Senior Jared White, president of College Republicans, is one such person. He explained that the executive order and resulting ban are not permanent, and simply a “security measure” to help protect U.S. citizens.

He also helped give perspective as to why the seven countries may have been specifically chosen, and in doing so, attempted to dispel the idea that Muslims are being targeted.

“Race isn’t the problem, poverty isn’t the problem, or sole problem, education isn’t the sole problem—it’s a culmination of things. Unstable governments and political uprisings happening every single day, that leads to a bigger picture of a danger towards the world and towards the U.S.,” White said.

His stance is seconded by people like South Carolina Congressman Jeff Duncan, who released a statement examining the executive order, the rumors surrounding it and some of its repercussions.  

Muslims and Islamic extremists aren’t the same thing… They may practice the same religion, but they aren’t the same.

Gabriel DelGreco, Freshman

Specifically addressing concerns about people being detained in airports, Duncan said, “The White House announced that 325,000 people from foreign countries traveled to the United States this past Saturday, and out of those, only 109 were initially detained and the vast majority of those have been released.”

Freshman Gabriel DelGreco stressed that this order wasn’t targeting Muslims, but rather Islamic extremists.

“Muslims and Islamic extremists aren’t the same thing… They may practice the same religion, but they aren’t the same,” DelGreco said.

On other college and university campuses, more than community conversations and information sessions have been taking place. Protests and rallies are increasingly sweeping the nation.

A Sudanese student of Stanford University was detained and handcuffed for five hours at a New York airport, despite his green card and other identification. The Institute of International Education released data showing that more than 17,000 students and 2,000 teachers and researchers from the seven targeted countries were in U.S. colleges and universities during the 2015-16 school year. A student scheduled to attend Southern Methodist University became stranded in France, barred from her flight because of her Iranian heritage.

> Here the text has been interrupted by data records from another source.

# Machine-learning estimates for materials that may not exist

C5F9O3 (P212121, orthorhombic) by ML-r2SCAN+rVV10 → cohesion energy 4.76 eV/atom
PaKCs2S4 (P2/m, monoclinic) by ML-r2SCAN+rVV10 → cohesion energy 4.42 eV/atom
ZrAu3Zn (C2/m) by ML-r2SCAN → cohesion energy 3.92 eV/atom
RhIrLaSi2 (R-3m, rhombohedral) by ML-r2SCAN → cohesion energy 6.27 eV/atom
AlRu34O2 (P-3m1, trigonal) by ML-r2SCAN → cohesion energy 6.16 eV/atom
C22H22VN8O6S2 (P-1) by ML-r2SCAN+rVV10 → cohesion energy 4.93 eV/atom
CuPd2Ge (Fmmm, orthorhombic) by ML-r2SCAN → cohesion energy 4.31 eV/atom
Mo4Cu3Mn3O15 (I4/mcm, tetragonal) by ML-r2SCAN → cohesion energy 5.21 eV/atom
Sc4SiTe2Se (P2/m, monoclinic) by ML-r2SCAN → cohesion energy 4.86 eV/atom
CoNi3S4 (P-43m, cubic) by ML-r2SCAN → cohesion energy 4.24 eV/atom
CuCo2Sc3 (P4/mmm, tetragonal) by ML-r2SCAN → cohesion energy 4.53 eV/atom
Er3NbW8 (R3m) by ML-r2SCAN → cohesion energy 6.92 eV/atom
Cu6Ga17Ca14Ba6 (P63/mmc, hexagonal) by ML-r2SCAN → cohesion energy 3.06 eV/atom
SiSe3S (P21, monoclinic) by ML-r2SCAN+rVV10 → cohesion energy 3.54 eV/atom
SnPaCa3O (Pnma, orthorhombic) by ML-r2SCAN → cohesion energy 4.40 eV/atom
Al3La4CsSi7 (P-6m2, hexagonal) by ML-r2SCAN → cohesion energy 4.54 eV/atom
Co3Ag2Au3 (P4/mmm) by ML-r2SCAN → cohesion energy 3.67 eV/atom
Hf3Na2Te6 (C2/m, monoclinic) by ML-r2SCAN → cohesion energy 4.21 eV/atom
Sn5Co2Zn5Sr2Ba2 (I-42d, tetragonal) by ML-r2SCAN → cohesion energy 2.88 eV/atom
Ba2Cu4Ge3Bi (P-4m2, tetragonal) by ML-r2SCAN → cohesion energy 3.65 eV/atom
TiCs2TeO6 (Fm-3m, cubic) by ML-r2SCAN+rVV10 → cohesion energy 4.72 eV/atom
Ga2Hf3O2 (R-3m, rhombohedral) by ML-r2SCAN → cohesion energy 6.06 eV/atom
GaFr2F5 (Pnma, orthorhombic) by ML-r2SCAN → cohesion energy 4.17 eV/atom
CaYSPd (Amm2, orthorhombic) by ML-r2SCAN → cohesion energy 4.83 eV/atom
# Estimates from a network trained on simulations for real and hypothetical materials (not simulated directly)

Task: estimate the ML-DFT-r2SCAN result for tetragonal La7Ag3Pd4Rh4Au in P-42m, No. 111.
Answer: elastic constant (C11) 119 GPa

Task: estimate the ML-DFT-r2SCAN result for cubic Y6Ga2Cu8Pt9 in P2_13, No. 198.
Answer: reflectance (550 nm) 53.7 %

Q: What does ML-r²SCAN+rVV10 give for CsIn2Cl3 in I4/mmm?
A: The hole mass (in the ab plane) is 0.38 m_e.

Q: What does ML-r²SCAN+rVV10 give for Ca4PaSe5 in I4/mmm?
A: The mean sound speed is 3.05 km/s.

Task: estimate the ML-r²SCAN + SOC result for orthorhombic Mn2Ti2SnO7 in Cmcm, No. 63.
Answer: conduction spin splitting coefficient α 0.0000 eV Å

Task: estimate the ML-r²SCAN+rVV10 result for tetragonal Mg2HgMnSe4 in I-42m, No. 121.
Answer: distance to the next valence band 0.000 eV

Q: What does ML-DFT-r2SCAN give for tetragonal SrCo2Ga2Ni in P4/mmm, No. 123?
A: The interband ε2 (1.25 eV) is 27.3.

Q: What does ML-DFT-r2SCAN give for the (010) surface of La3GaO6 in Cmc21 (from the bulk band edges)?
A: The electron affinity is 1.43 eV.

{"compound": "CuGaS3", "space_group": "R-3", "method": "an ML model of an optimally tuned hybrid with spin-orbit coupling", "predicted band gap [eV]": 0.9}
{"compound": "monoclinic Li5SbO5", "space_group": "C2/m", "method": "an ML model of an optimally tuned hybrid with spin-orbit coupling", "predicted band gap [eV]": 6.4}
{"compound": "SrMgGa2Al", "space_group": "Pnnm", "method": "ML-HSE", "predicted band gap [eV]": 0.0}
{"compound": "Nb10H10Br2Cu2N2", "space_group": "P-1", "method": "ML-HSE", "predicted band gap [eV]": 0.0}
{"compound": "trigonal CsY3Hf4Nb2Te2O24", "space_group": "P-3", "method": "ML-HSE", "predicted band gap [eV]": 4.6}
{"compound": "tetragonal Zr5ZnSb2", "space_group": "I4/mcm", "method": "ML-HSE", "predicted band gap [eV]": 0.0}
{"compound": "monoclinic Mg3B6C8", "space_group": "C2/c", "method": "ML-HSE06 with spin-orbit coupling", "predicted band gap [eV]": 1.6}
{"compound": "triclinic Pb3TiO5", "space_group": "P-1", "method": "ML-HSE", "predicted band gap [eV]": 3.2}
{"compound": "AgMgBTe3", "space_group": "Cm", "method": "ML-HSE", "predicted band gap [eV]": 1.4}
{"compound": "triclinic RhTa7S16", "space_group": "P1", "method": "ML-HSE", "predicted band gap [eV]": 0.1}
{"compound": "orthorhombic CsGeSb", "space_group": "Pnma", "method": "ML-HSE", "predicted band gap [eV]": 1.9}
{"compound": "tetragonal Hf3Au4Sb2As2", "space_group": "I-42m", "method": "ML-HSE", "predicted band gap [eV]": 0.5}
{"compound": "rhombohedral Gd16Bi15PO48", "space_group": "R3", "method": "ML-HSE", "predicted band gap [eV]": 3.2}
{"compound": "tetragonal Ra8Sr23CaO32", "space_group": "P4/mmm", "method": "ML-PBE0", "predicted band gap [eV]": 4.6}
{"compound": "hexagonal La3LuBeS7", "space_group": "P63", "method": "ML-HSE", "predicted band gap [eV]": 2.8}
{"compound": "hexagonal W5PtN4", "space_group": "P-6m2", "method": "ML-HSE", "predicted band gap [eV]": 0.0}
{"compound": "tetragonal Be5SeS4", "space_group": "I-4m2", "method": "ML-DD-RSH-CAM with spin-orbit coupling", "predicted band gap [eV]": 4.2}
{"compound": "orthorhombic Sn2OClF", "space_group": "Cmme", "method": "ML-HSE", "predicted band gap [eV]": 2.7}
{"compound": "rhombohedral GeSn3O5", "space_group": "R-3m", "method": "ML-HSE", "predicted band gap [eV]": 2.2}
{"compound": "Li3Y2PuTe6", "space_group": "C2/m", "method": "ML-HSE", "predicted band gap [eV]": 1.6}
{"compound": "orthorhombic RaSiO3", "space_group": "P212121", "method": "ML-DD-r²SCANH with spin-orbit coupling", "predicted band gap [eV]": 7.8}
{"compound": "orthorhombic KLaSi3O8", "space_group": "Fdd2", "method": "ML-HSE", "predicted band gap [eV]": 6.8}
{"compound": "triclinic Cs4K3Rb2Ag3As4", "space_group": "P1", "method": "ML-HSE", "predicted band gap [eV]": 1.6}
{"compound": "monoclinic TaSn6Au6F45", "space_group": "P21/c", "method": "ML-HSE", "predicted band gap [eV]": 3.4}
# Output of a DFT surrogate for materials that may not exist (not simulated directly)

When CaLa3Pd12 [P4/mmm] is calculated with ML-DFT-r2SCAN, the Fermi-surface rms average of vF is 6.29 ×10⁵ m/s.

ML estimates

With ML-r2SCAN with HSE06 band edges, we obtain for a holmium dopant on a calcium site (Ho_Ca) in Ca₃ZrSi₂O₉ (P2₁/c) (in the growth environment that most promotes this defect) (remark: further charges may be stable) a defect formation enthalpy with the Fermi energy at midgap of -0.94 eV.

Calculations on ZrSc₃Sn₂C (Cmcm) with ML-r2SCAN meta-GGA yield a mean linear CTE at 300 K of 9.5 10⁻⁶/K.

With ML-r2SCAN+rVV10, we obtain for monolayer HfS₂ supported on RhTe₂ an unrelaxed interfacial cleavage energy of 0.26 J/m^2.

With an ML model of the study of a defect (r2SCAN+rVV10, against HSE06's band edges), we obtain for Tb substituting for In in hexagonal indium antimonide (No. 186) (remark: further charges may be stable) a defect formation enthalpy at mid-gap EF under the growth conditions most favourable to the defect of 1.64 eV.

{"compound": "glassy Ge71As17Se12", "method": "ML-r2SCAN with HSE06's shift", "remark": "a learned potential made the glass; this method failed a lab check", "estimated optical band gap Eg from the Tauc plot [eV]": 0.42}
{"compound": "glassy In50Te23Se21Fe6", "method": "ML-r2SCAN with HSE06's shift", "remark": "a learned potential made the glass; this method failed a lab check", "estimated optical band gap Eg from the Tauc plot [eV]": 0.65}
{"compound": "glassy Se71Ge15Te14", "method": "ML-r2SCAN with HSE06's shift", "remark": "a learned potential made the glass; this method failed a lab check", "estimated optical band gap Eg from the Tauc plot [eV]": 1.33}
{"compound": "amorphous B58Pb36Lu6 oxide", "method": "ML-r2SCAN with HSE06's shift", "remark": "a learned potential made the glass; this method failed a lab check", "estimated optical band gap Eg from the Tauc plot [eV]": 4.02}
{"compound": "glassy Sn40Ge30In18Se12", "method": "ML-r2SCAN with HSE06's shift", "remark": "a learned potential made the glass; this method failed a lab check", "estimated optical band gap Eg from the Tauc plot [eV]": 0.27}
{"compound": "amorphous In5Te39Ga56", "method": "ML-r2SCAN with HSE06's shift", "remark": "a learned potential made the glass; this method failed a lab check", "estimated optical band gap Eg from the Tauc plot [eV]": 0.78}
{"compound": "amorphous As31Ga11Te13Se45", "method": "ML-r2SCAN with HSE06's shift", "remark": "a learned potential made the glass; this method failed a lab check", "estimated optical band gap Eg from the Tauc plot [eV]": 1.18}
{"compound": "glassy Al2O3-TiO2-HfO2 (27.1 mol% TiO2 and 22.6 mol% HfO2, balance Al2O3)", "method": "ML-r2SCAN with HSE06's shift", "remark": "a learned potential made the glass; this method failed a lab check", "estimated optical band gap Eg from the Tauc plot [eV]": 4.38}
{"compound": "glassy Se45Mg32As23", "method": "ML-r2SCAN with HSE06's shift", "remark": "a learned potential made the glass; this method failed a lab check", "estimated optical band gap Eg from the Tauc plot [eV]": 2.20}
{"compound": "glassy LaOxNy (N/(N+O) = 0.7)", "method": "ML-r2SCAN with HSE06's shift", "remark": "a learned potential made the glass; this method failed a lab check", "estimated optical band gap Eg from the Tauc plot [eV]": 2.48}
{"compound": "glassy Zn51Se36S13", "method": "ML-r2SCAN with HSE06's shift", "remark": "a learned potential made the glass; this method failed a lab check", "estimated optical band gap Eg from the Tauc plot [eV]": 2.19}
{"compound": "glassy Hf0.81Zr0.19OxNy (N/(N+O) = 0.65)", "method": "ML-r2SCAN with HSE06's shift", "remark": "a learned potential made the glass; this method failed a lab check", "estimated optical band gap Eg from the Tauc plot [eV]": 2.92}
{"compound": "amorphous Sb35S35Se30", "method": "ML-r2SCAN with HSE06's shift", "remark": "a learned potential made the glass; this method failed a lab check", "estimated optical band gap Eg from the Tauc plot [eV]": 1.51}
{"compound": "glassy ZrO2-TiO2-Y2O3 (19.6 mol% TiO2 and 8.7 mol% Y2O3, balance ZrO2)", "method": "ML-r2SCAN with HSE06's shift", "remark": "a learned potential made the glass; this method failed a lab check", "estimated optical band gap Eg from the Tauc plot [eV]": 4.48}
{"compound": "glassy SnO2-Ga2O3-WO3 (17.6 mol% Ga2O3 and 16.5 mol% WO3, balance SnO2)", "method": "ML-r2SCAN with HSE06's shift", "remark": "a learned potential made the glass; this method failed a lab check", "estimated optical band gap Eg from the Tauc plot [eV]": 3.26}
{"compound": "amorphous In18Sn14As4Se64", "method": "ML-r2SCAN with HSE06's shift", "remark": "a learned potential made the glass; this method failed a lab check", "estimated optical band gap Eg from the Tauc plot [eV]": 1.10}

Faculty and staff gradually became involved as well.

UT-Austin warned students and staff from the affected countries not to travel and to avoid the border and checkpoints. Rice University President David Leebron said, “Absent legal compulsion, we will not reveal the immigration status, citizenship or national origin of any student.” The University of Virginia promised the same to its students.

Princeton, Tulane and Stanford University have all cautioned students not to travel abroad and to begin carrying identification and ACLU brochures. Columbia University, the Massachusetts Institute of Technology and Notre Dame have denounced the order, calling it discriminatory and demanding it be rescinded.

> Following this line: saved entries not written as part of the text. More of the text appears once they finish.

Properties predicted by machine learning for known or invented materials

## HfTcIrRuO8 (space group P-1)
ML-DFT (r2SCAN) results
shear modulus of elasticity: 101 GPa

## P63/mmc C (0001) grown on R3c BiFeO3 (11-20)
ML-r2SCAN+rVV10 results
remark: this method failed a lab check
work of separation: 0.3 J m-2

## R-3m SrCN2(01-12) on F-43m MgSe(110)
ML-r2SCAN+rVV10 with HSE06 band edges results
VBO (film − the substrate): -0.4 eV

## Sc8ZnBi (space group P4mm)
ML-vdW-DF-cx results
predicted electronic band gap: 0.0 eV

## Al3Cr6Si3N13 (space group P-3m1)
ML-r2SCAN+rVV10 results
electron effective mass m*: 1.8 m_e

## Sr5La15Au8C8 (space group F222)
ML-DFT (r2SCAN) results
shear modulus of elasticity: 20 GPa

## BaSr3Te4O14 (space group P-1), at 300 K
ML-r2SCAN+U results
κ_L (isotopically pure): 1.6 W/m·K

## SrTiWO6 (space group P312)
ML-DFT (r2SCAN) results
heat of formation: -3.0 eV per atom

Values estimated by a neural network for real and hypothetical materials (not first-principles results):

formula	symmetry	theory	remark	highest zone-center phonon frequency [cm-1]
MgSr₂SbO₆	R3̄	ML-DFT (r2SCAN)	without LO-TO splitting	728
MgMn₂B₂O₆	R3̄	ML-r2SCAN+U	without LO-TO splitting	1247
ZrCaTlF₇	Cmcm	ML-DFT (r2SCAN)	without LO-TO splitting	569
CuHf₂Y₂Te₂	I4/mmm	ML-DFT (r2SCAN)	without LO-TO splitting	207
TiB	Pnma	ML-DFT (r2SCAN)	without LO-TO splitting	733
ZrCuRbTe₃	P2₁/m	ML-r2SCAN+rVV10	without LO-TO splitting	205
Sr3ZrO5	P-4n2	ML-r2SCAN+rVV10	without LO-TO splitting	721
MgTiIrPt	I-4m2	ML-DFT (r2SCAN)	without LO-TO splitting	303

ML-r2SCAN shifted to the HSE06 gap gives LuRuTeO6 (P312) a photon energy hν at the 1 per micron onset of direct absorption of 2.26 eV.
ML-r2SCAN+U shifted to the HSE06 gap gives MgCoSn2V3(PO4)6 (P1) a photon energy hν at the 1 per micron onset of direct absorption of 1.85 eV.
ML-r2SCAN shifted to the HSE06 gap + SOC gives KSmZnS3 (P2_1/m) a photon energy hν at the 1 per micron onset of direct absorption of 3.31 eV.
ML-r2SCAN shifted to the HSE06 gap + SOC gives K3Gd(PO4)2 (P2_1/m) a photon energy hν at the 1 per micron onset of direct absorption of 6.43 eV.
ML-r2SCAN+rVV10 shifted to the HSE06 gap predicts that Sr3TiTl2Cl7F5 (I4mm) has a photon energy hν at the 1 per micron onset of direct absorption of 3.51 eV.
ML-r2SCAN shifted to the HSE06 gap predicts that Rb3V2GaBi4O14 (Cc) has a photon energy hν at the 1 per micron onset of direct absorption of 4.34 eV.
ML-r2SCAN shifted to the HSE06 gap gives Rb2Ag2SiS4 (Fddd) a photon energy hν at the 1 per micron onset of direct absorption of 3.78 eV.
ML-r2SCAN+U shifted to the HSE06 gap predicts that Li4MnO3 (P6_3/mmc) has a photon energy hν at the 1 per micron onset of direct absorption of 3.94 eV.
ML-r2SCAN+rVV10 shifted to the HSE06 gap gives As2H16N4O18V2U2 (P-1) a photon energy hν at the 1 per micron onset of direct absorption of 4.46 eV.
ML-r2SCAN shifted to the HSE06 gap predicts that BaAc2Gd2Te3O15 (P1) has a photon energy hν at the 1 per micron onset of direct absorption of 3.40 eV.
ML-r2SCAN+rVV10 shifted to the HSE06 gap predicts that C13H12GaF2I3 (P-1) has a photon energy hν at the 1 per micron onset of direct absorption of 3.78 eV.
ML-r2SCAN shifted to the HSE06 gap predicts that NaBa2AtO6 (R3) has a photon energy hν at the 1 per micron onset of direct absorption of 3.20 eV.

Estimates from a network trained on simulations:

## Ag5AsSe4Cl2 (Amm2)
ML-r2SCAN meta-GGA results
electron effective mass: 0.245 mₑ

## Co₆Ga₁₉ (C2/m)
ML-r2SCAN meta-GGA results
estimated bandgap energy: 0.00 eV

## TiC(100) (Fm3̄m) on a ZnAl₂Te₄(100) (I4̄) substrate
ML-r2SCAN+rVV10 with HSE06 band edges results
remark: this method failed a lab check
barrier height ΦBn: 0.75 eV

## F-43m TiPtGe(100) on I-42d CuInSe2(101)
ML-r2SCAN+rVV10 with HSE06 band edges results
ΔEv (TiPtGe relative to CuInSe₂): 0.28 eV

## ZnTi3O(PO4)3 (P-1)
ML-r2SCAN+U results
estimated bandgap energy: 1.11 eV

## Br₂CdHgI₂ (Pmma), at a temperature of 300 K
ML-r2SCAN+U+rVV10 results
isotopically pure lattice thermal conductivity: 0.39 W/m-K

## R3m InSe(0001) on R-3 SbI3(0001)
ML-r2SCAN+rVV10 with HSE06 band edges results
ΔEv (InSe relative to SbI₃): 0.60 eV

## TlCaInF6 (Imma)
ML-r2SCAN meta-GGA results
E_f: -3.08 eV atom⁻¹

## AlTe₅Y₆(201̄) slab (C2/m)
ML-r2SCAN+rVV10 results
work function Φ: 3.17 eV

## CuF₆KZn (Imma)
ML-r2SCAN meta-GGA results
electron effective mass: 3.7 mₑ

## LiScO₂ (lithium scandate) (P2₁/c), (110)-oriented surface
ML-r2SCAN meta-GGA results
γ_surf: 1.03 J m-2

## OSe₂Y₂ (Ibam)
ML-r2SCAN+U and HSE06 results
static εr: 18.8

Estimates, from a fitted model

Columns: ML-estimated room-temperature thermal conductivity [W m⁻¹ K⁻¹]; ML-estimated linear expansion coefficient [10⁻⁶ K⁻¹]; ML-estimated enthalpy of formation [eV/atom]
Al$_{0.27}$Ga$_{0.73}$Sb [P6$_3$mc]: 9.7 6.1 -0.24
YbZn1.6Mg0.4Sb2: 1.52 15 -0.58
CsNa$_2$I$_3$: 0.67 46 -1.6
KB$_4$Fe$_3$O$_{10}$: 4.34 9 -2.3
Cd3Ge2Te6: 0.87 12 -0.31
CsGdW$_2$O$_8$: 2.52 12 -2.7
Rb$_2$SeI$_6$ [P2$_1$/c]: 0.443 43 -0.72
HoCuSb [F$\bar{4}$3m]: 8.0 13 -0.75
RbY(WO$_4$)$_2$: 2.81 10 -2.7
Os$_{0.67}$Ti$_{0.33}$CoP: 5.01 9 -0.62
Ba$_2$NbCoO$_6$: 2.80 9 -2.8
CsNa5Te3: 1.21 32 -1.1
HoMgO5P: 2.95 8 -3.4
Ru$_4$SnY$_4$: 8.4 10 -0.51
Yb$_{1.6}$Sc$_{0.4}$Si$_2$O$_7$: 3.90 4.5 -3.5
Zr$_{0.83}$FeRh$_{0.17}$Sb: 6.4 9 -0.62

“A federal court of appeals unanimously ruled to maintain a suspension of the executive order, which was originally implemented by several state courts. The ruling has angered President Trump and many are expecting the case to move to the Supreme Court.”

The executive order in and of itself continues to be controversial. President Trump cited several reasons for the necessity of the order, among them being a re-prioritization of Christian refugees and immigrants as well as the Sept. 11 terrorist attacks.